Application of the Sirius Code to Oklahoma Cash 5: An Empirical Analysis of the Victoria-Nash Asymmetric Equilibrium and Sustainable Profitability

1. Methodology

The theoretical foundation for this methodology, the Sirius Code, has been thoroughly developed in Pereira (2025), to which the reader is referred for a comprehensive mathematical treatment. The Oklahoma Cash 5 lottery, operated in the United States, was selected as a representative example of 5/36 lottery designs. As in previous studies involving the Sirius Code, the analysis is based on 100 consecutive real-world draws. In this case, following the same approach adopted in the UK 6/59 Lotto study, the 100 most recent draws were considered, beginning from the moment the author initiated the analysis and documentation of this material. As a means of evaluating long-term performance, the results were assessed through the cumulative relationship between profit and loss across each individual draw.

2. Results and Discussions

2.1. Dicing in the Name: Oklahoma Cash 5

The Oklahoma Cash 5 is a state-operated lottery game structured around a 5/36 matrix format. Participants are required to select five distinct numbers from a fixed set of integers ranging from 1 to 36. Drawings occur daily, with prize tiers awarded based on the number of matches between the selected ticket and the official draw. Unlike games with progressive jackpots or complex multiplicative prize structures, Cash 5 offers a relatively stable, deterministic payout model across three tiers (3, 4, and 5 matches), with a fixed jackpot for a five-number match.

» **INSTRUCTIONS FOR THE TASK**
List every numbered heading in the article on the Sirius Code and Oklahoma Cash 5, in order and with its number.

» **SUPPLIED ENTRIES**
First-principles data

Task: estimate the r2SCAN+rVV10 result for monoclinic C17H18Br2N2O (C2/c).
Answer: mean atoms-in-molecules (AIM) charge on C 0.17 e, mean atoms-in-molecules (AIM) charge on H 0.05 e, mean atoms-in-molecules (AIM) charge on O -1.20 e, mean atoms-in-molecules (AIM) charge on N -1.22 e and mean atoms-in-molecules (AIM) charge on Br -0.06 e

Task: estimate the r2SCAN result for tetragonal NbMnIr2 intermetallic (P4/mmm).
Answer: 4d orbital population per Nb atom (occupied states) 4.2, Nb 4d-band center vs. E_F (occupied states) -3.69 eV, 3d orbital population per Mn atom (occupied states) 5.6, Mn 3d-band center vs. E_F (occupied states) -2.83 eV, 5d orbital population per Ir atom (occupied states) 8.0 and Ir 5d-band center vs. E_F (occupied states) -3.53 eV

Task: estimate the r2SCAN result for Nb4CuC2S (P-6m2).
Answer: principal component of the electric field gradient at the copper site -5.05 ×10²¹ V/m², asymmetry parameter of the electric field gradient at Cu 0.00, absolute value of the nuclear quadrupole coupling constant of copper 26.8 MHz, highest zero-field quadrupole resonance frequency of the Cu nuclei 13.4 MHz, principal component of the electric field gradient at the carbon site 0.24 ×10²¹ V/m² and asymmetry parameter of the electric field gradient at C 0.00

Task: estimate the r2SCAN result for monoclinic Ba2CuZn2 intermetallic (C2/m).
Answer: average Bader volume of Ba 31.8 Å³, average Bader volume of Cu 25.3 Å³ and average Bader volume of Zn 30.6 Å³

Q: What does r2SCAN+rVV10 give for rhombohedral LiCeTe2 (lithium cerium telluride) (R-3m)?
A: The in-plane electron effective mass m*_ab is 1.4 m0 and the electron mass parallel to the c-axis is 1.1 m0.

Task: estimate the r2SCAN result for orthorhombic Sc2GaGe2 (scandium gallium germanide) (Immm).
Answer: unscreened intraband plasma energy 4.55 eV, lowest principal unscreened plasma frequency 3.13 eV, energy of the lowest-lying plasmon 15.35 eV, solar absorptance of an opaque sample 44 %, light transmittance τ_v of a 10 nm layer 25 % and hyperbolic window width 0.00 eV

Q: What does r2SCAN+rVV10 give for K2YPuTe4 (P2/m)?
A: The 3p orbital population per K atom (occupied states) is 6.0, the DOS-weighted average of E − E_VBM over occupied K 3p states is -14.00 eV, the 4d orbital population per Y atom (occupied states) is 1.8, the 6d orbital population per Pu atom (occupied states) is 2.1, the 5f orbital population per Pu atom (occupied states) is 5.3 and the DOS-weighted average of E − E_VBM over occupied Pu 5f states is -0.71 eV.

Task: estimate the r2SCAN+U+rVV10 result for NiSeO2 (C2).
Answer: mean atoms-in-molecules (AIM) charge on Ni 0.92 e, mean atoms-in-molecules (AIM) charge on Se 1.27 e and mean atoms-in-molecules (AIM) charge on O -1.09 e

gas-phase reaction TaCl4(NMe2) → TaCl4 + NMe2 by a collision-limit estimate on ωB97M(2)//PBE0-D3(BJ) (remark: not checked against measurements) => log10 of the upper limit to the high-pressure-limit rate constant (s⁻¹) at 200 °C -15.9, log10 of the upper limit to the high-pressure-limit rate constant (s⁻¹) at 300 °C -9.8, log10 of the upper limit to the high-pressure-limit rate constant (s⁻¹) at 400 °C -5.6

» **EXPECTED OUTPUT**
1. Methodology
2. Results and Discussions
2.1. Dicing in the Name: Oklahoma Cash 5